I'm going to purchase a 14 bay HP 2U server with ECC memory and bunch of 3TB enterprise SATA drives. I would prefer to make 2 x RAID6 with 6 drive each. This will be used for local office storage and my Internet crawler.
I am flooded with FS/RAID choices. I am wondering should I use Hardware Raid Card, LVM, mdadm, btrfs, fuse zfs? will likely to use debain/ubuntu as OS.
My priority of concerns is:
- data security, no loss, no corruption (most important)
- reasonable performance
- minimal maintenance and easier recovery/replacement if anything goes wrong
Has anyone with production experience?
EDIT: add fuse-zfs
The best option for data security is ZFS data encryption, ans for no corruption Best data reliability is provided by ZFS as well. ZFS has its own RAID (which is software RAID), that can help you a lot in this case to build RAID/Mirror or many types, based on your needs. you can even have Spare drives to be added in a ZFS RAID , as just in case one drive fails, it is automatically replaced with spare drive. Also, in case of ZFS, RAID re-construction is fastest, as it does not re-calculate every block on drive, but intelligently only recovers the data that needs to be reconstructed. Also, in case of ZFS, RAID is much more reliable as it provides some sort of Raid5/6 (named as RaidZ/Raidz2/RaidZ3) parity does not needs to be calculated again and again (as its done in traditional RAID5/6...
For Extreme performance, just use ZFS cachings over a 100-400GB SSD Drive (based on your needs), so all of your reads/writes can be cached and you can get IOPS of more than 10,000+ (if tuned properly) as compared to 14 drive RAID, which can give you 14x read speed (appx 1500-2000 IOPS)...
Dont go for btrfs, as its slowest filesystem.

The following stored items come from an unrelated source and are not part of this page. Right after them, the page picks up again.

DFT results

MgCuAl2 (space group Cmcm), (001) surface, 7.1 Å film by PBE+D3(BJ) (remark: doubtful: it includes the strain energy of another functional's geometry) → E_surf 1.70 J/m²
wurtzite indium(III) arsenide (112̄0) (space group P6₃mc), 6.5 Å thick layer by DFT (PBE) → E_surf 0.43 J/m²; vs experiment: InAs (F-43m): surface energy = 0.43 J/m² (single crystal, (110) face, indentation)
SrSnP (100) (space group P4/nmm), 4.3 Å thick layer by DFT (PBEsol) → E_surf 0.73 J/m²
Co₂NiSi₆ (100) (space group Immm), 5.7 Å thick layer by MACE-MPA-0 (machine-learned potential) → E_surf 1.48 J/m²
Ti₂BC (100) (space group P2₁/m), 8.7 Å thick layer by PET-OMat-S (machine-learned potential) → E_surf 1.59 J/m²
PtSnS (001) (space group P2₁3), 6.1 Å thick layer by DFT (PBE) → E_surf 0.43 J/m²
ordered Ge₀.₅Si₀.₅O₂ (001) (space group P2₁/c), 4.7 Å thick layer by rigid-ion Morse (force field) → E_surf 1.69 J/m²
Heusler TaRu₂Al (110) (space group Fm3̄m), 6.5 Å thick layer by DFT (PBEsol) → E_surf 2.94 J/m²
hcp Li (space group P63/mmc), (0001) surface, 20.0 Å film by DFT (PBEsol) → E_surf 0.52 J/m²
ZrTiVN₃ (112̄0) (space group P3m1), 7.6 Å thick layer by MACE-MPA-0 (machine-learned potential) → E_surf 1.98 J/m²
In₃PSb₂ (010) (space group Imm2), 6.7 Å thick layer by DFT (PBEsol) → E_surf 0.51 J/m²
Nb (space group Im-3m), (110) surface, 9.2 Å film by SCAN (remark: doubtful: it includes the strain energy of another functional's geometry) → E_surf 2.16 J/m²; vs experiment: Nb (Im-3m): mean surface energy = 2.1 J/m² (high temperature, printed temperature unit doubtful)
InTiAs₂ (112̄0) (space group P3m1), 8.4 Å thick layer by DFT (PBE) → E_surf 0.22 J/m²
InGaAsSb (space group Pmm2), (100) surface, 19.7 Å film by DFT-LDA (remark: doubtful: it includes the strain energy of another functional's geometry) → E_surf 0.54 J/m²
gamma-molybdenum monocarbide (112̄0) (space group P6̄m2), 8.7 Å thick layer by DFT (PBE) → E_surf 3.35 J/m²
cubic rhodium silicide (001) (space group P2₁3), 9.4 Å thick layer by DFT (PBEsol) (remark: doubtful: it includes the strain energy of another functional's geometry) → E_surf 1.65 J/m²
ZrTiO4 (space group C2/m), (100) surface, 15.4 Å film by DFT (PBEsol) (remark: doubtful: it includes the strain energy of another functional's geometry) → E_surf 1.28 J/m²
ordered Ga₀.₅Al₀.₅Sb (010) (space group Cm), 8.4 Å thick layer by PET-OMat-S (machine-learned potential) → E_surf 0.33 J/m²
TiW₄ (100) (space group C2/m), 6.5 Å thick layer by WC (remark: doubtful: it includes the strain energy of another functional's geometry) → E_surf 3.74 J/m²
TiVCo₂Si₂ (010) (space group P2₁/m), 7.2 Å thick layer by MACE-MPA-0 (machine-learned potential) → E_surf 2.65 J/m²
In₂Al₅ (100) (space group C2/m), 8.9 Å thick layer by DFT-LDA → E_surf 0.94 J/m²
C11b FeAl₂ (001), 12.7 Å thick layer by DFT (PBEsol) (remark: doubtful) → E_surf 1.62 J/m²
ordered ScTa₀.₅Nb₀.₅O₄ (001) (space group Immm), 3.4 Å thick layer by DFT (PBE) (remark: doubtful: it includes the strain energy of another functional's geometry) → E_surf 0.87 J/m²
TiCoSi (101̄0) (space group P6̄2m), 15.5 Å thick layer by DFT (PBEsol) → E_surf 3.10 J/m²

Start with your backup plan. All the raid-like technologies you mention will reduce downtime when you lose a disk, but they can't replace backups.
Short-lived snapshots (LVM, Btrfs, ZFS) give you a consistent state to back up from. zfs send (zfs->zfs), btrfs send (btrfs->btrfs), and dump (ext->any) are useful to send changes incrementally; rsync is a more portable but less efficient alternative.